In a late announcement on Wednesday the Trump transition team changed its position on lobbyists.

Last week we reported on the worrying list of corporate and special interest lobbyists who were brought on to President-elect Trump’s transition team to build his new administration. The next day a wave of negative media coverage highlighted the same contradiction between his campaign’s promise to “Drain the Swamp” and his emerging administration’s reliance on the very special interests he had railed against.

The din of negative attention reached a crescendo with a report in POLITICO that the transition team had ignored its own code of conduct by hiring lobbyists whose work overlapped with matters on which they lobbied in the previous year.

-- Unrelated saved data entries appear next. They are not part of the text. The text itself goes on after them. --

Estimates, from a fitted model

ML-estimated ε_∞
MnBi$_2$O$_4$ = 5.1
CdCl = 4.24
Pb$_{1.83}$Mg$_{0.12}$Nb$_{1.88}$O$_{6.39}$ = 5.8
Mg$_{0.96}$Fe$_{0.04}$O = 3.01
GaNaSe$_2$ = 5.4
Ga$_{12}$Mg$_2$Ba$_2$O$_{22}$ = 3.16
SnAs$_2$O$_7$ = 3.04
Cd$_{0.87}$Zn$_{0.13}$O = 5.1
In2FeNiSe5 = 10.2
KTlS$_{1.5}$Te$_{0.5}$ = 6.1
LiNbSiO5 (Pnma) = 3.64
Gd2MgO4 = 4.07
TlBr$_3$ = 4.88
ORu$_4$P$_{12}$ = 15.5
Pb$_{15}$Mo$_3$ZnSm$_2$O$_{28}$ = 5.2
LuBr$_3$ = 3.45
AuO = 11.7
CaI = 4.69
Zn$_2$V$_2$SrO$_8$ = 3.46
HNbTiO$_5$ = 4.87
BaYGe4N7 = 5.2
Ga$_3$In$_6$Tl$_3$Dy$_2$S$_{18}$ = 5.9
CdH$_2$ = 5.2
Na$_2$GeTe$_3$ = 7.1
N$_7$Sb$_3$Sc$_2$ = 7.4
NdTlAg$_{1.96}$Pt$_{0.04}$O$_3$ = 6.0
Sc6Br7 (Pnnm) = 5.9
Mg$_{1.98}$Co$_{0.02}$Si = 13.8
Ca$_4$KN$_3$ = 4.85
ordered AgAlTe$_{0.5}$S$_{1.5}$ = 5.6
Mg0.71Fe0.29O = 3.52
Ga$_4$Sb$_2$GeTe = 14.0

But late last night, the transition team seemed to buckle under the pressure, reversing course, firing members of the staff and announcing new restrictions on lobbying. The ban “will require administration members to agree that they will not lobby the federal government for five years after they leave service.” According to POLITICO it “Sent a chill through K street.”

It’s a promising development, if only because it shows that the new administration is not entirely immune to public scrutiny, pressure and advocacy on certain issues. Whether the new restrictions will actually have the effect of limiting the influence of special interests on the new administration remains a very open question. That is a fight that will continue for months and years to come.

But the real takeaway seems to be that – under the right circumstances – public pressure can effectively push the new administration to change its course. That’s a lesson with significant implications for how the public, and Oxfam’s supporters, should engage with President Trump over the next four years.